Black Voters Catapult Democrat Doug Jones to U.S. Senate
Roy Moore, a Christian fundamentalist and longtime favorite of anti-choice activists, lost his U.S. Senate bid in one of the nation's reddest states.
Democrat Doug Jones scored a narrow victory in Tuesday’s special election against Republican Roy Moore to become the next U.S. senator representing Alabama.
A heavy underdog headed into the race against Moore, Jones won Tuesday’s election with 49.9 percent of the vote. Ninety-eight percent of Black women voted for Jones, while 93 percent of Black men voted for the Democratic candidate. Two-thirds of white voters in Alabama cast a ballot for Moore, who campaigned on stripping LGBTQ people of civil rights and outlawing abortion care.
Jones, who successfully prosecuted members of the Ku Klux Klan involved in the 1963 bombing of the Birmingham 16th Street Baptist Church that left four Black girls dead, stood in stark contrast to Moore. When Jones in August won the Democratic nomination, he referenced his work fighting white supremacists as a federal attorney and then-recent violence by white supremacists in Charlottesville, Virginia.
Moore, however, has pushed the racist conspiracy theory that President Barack Obama was not a natural-born citizen and suggested that the last time the United States was “great” was during slavery.
Steve Bannon—executive chairman of white supremacist site Breitbart News—appeared at Moore’s campaign rally on the eve of the election after having backed the candidate throughout the race. Bannon has reportedly suggested that limiting voting rights to those who own property would be “not such a bad thing.”
The state of Alabama already has barriers to the ballot box, such as requiring photo identification in order to cast a ballot—a policy that disproportionately affects those with low incomes and people of color. Such laws disenfranchise those who don’t have government-issued photo IDs, because, as Rewire’s Imani Gandi has explained, they lack the funds to obtain one, don’t drive, or don’t regularly need it.
Anti-choice activist Janet Porter appeared at Moore’s rally on Monday evening, telling the crowd that the Alabama Republican accused of sexual misconduct was “one of the most honorable men [she has] ever known.”
Porter is the founder and head of Faith2Action, the anti-choice group behind the so-called fetal heartbeat legislation at the state and federal level that would effectively outlaw abortion. Porter appeared in defense of Moore throughout the campaign’s final weeks, often pointing to Moore’s opposition to abortion rights to shift the conversation away from the allegations against him.
She did the same on Monday, noting that the winner of the special election could play a key role in choosing the next justice to sit on the U.S. Supreme Court and that Moore would only support those opposed to abortion rights.
Porter said there was significant “pro-life support” behind Moore.
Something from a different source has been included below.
# Machine-learning estimates for possibly hypothetical materials (not first-principles results)

When the neutral N vacancy in orthorhombic AlN$_{3}$Pr$_{2}$ (space group #71) (N-rich conditions) is calculated with ML-r²SCAN+rVV10, the formation energy is 2.0 eV.
When the (10$\bar{1}$0) surface plane of hexagonal Nb$_{2}$PdSn$_{3}$ (space group #194) is calculated with an ML model of the study of adsorption in HSE06+D4 (starting from r²SCAN's structures), the adsorption energy of O by HSE06+D4 is -1.6 eV.
We ran ML-r2SCAN on ZnTaN2 (space group P21/m) and found that its bulk modulus is 197 GPa.
When the Ga$_{0.75}$In$_{0.25}$As/Al$_{0.5}$In$_{0.5}$P heterojunction on GaSb(001) is calculated with ML-HSE06 with spin–orbit coupling (remark: this method failed a lab check), the hole barrier from the first layer into the second is 0.6 eV.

Though some Republicans attempted to distance themselves from Moore in the wake of numerous allegations of sexual misconduct, many anti-choice activists stood firm in their support.
That support stems from Moore’s extreme platform opposing reproductive freedoms.
In a 2014 court decision upholding a child endangerment conviction of an Alabama woman who gave birth to a healthy baby that tested positive for cocaine, Moore and colleague Justice Tom Parker made “the judicial case for prosecuting women who have had abortions,” according to Rewire’s Jessica Mason Pieklo. His campaign had touted endorsements from anti-choice extremists like Matt Trewhella, who once signed onto a statement suggesting that the murder of an abortion doctor was “justifiable,” though he later removed his name from the letter.
On the campaign trail, Jones called himself “a firm believer that a woman should have the freedom to choose what happens to her own body.” He voiced his opposition to a 20-week abortion ban during a September interview, though he later noted he did support current law banning what he called “late-term procedures.”
Moore’s position on abortion rights was hardly the only extreme position he has taken. Moore has been an outspoken opponent of LGBTQ equality, and was suspended from the Alabama Supreme Court for issuing an administrative order urging judges in the state not to comply with the U.S. Supreme Court’s marriage equality ruling.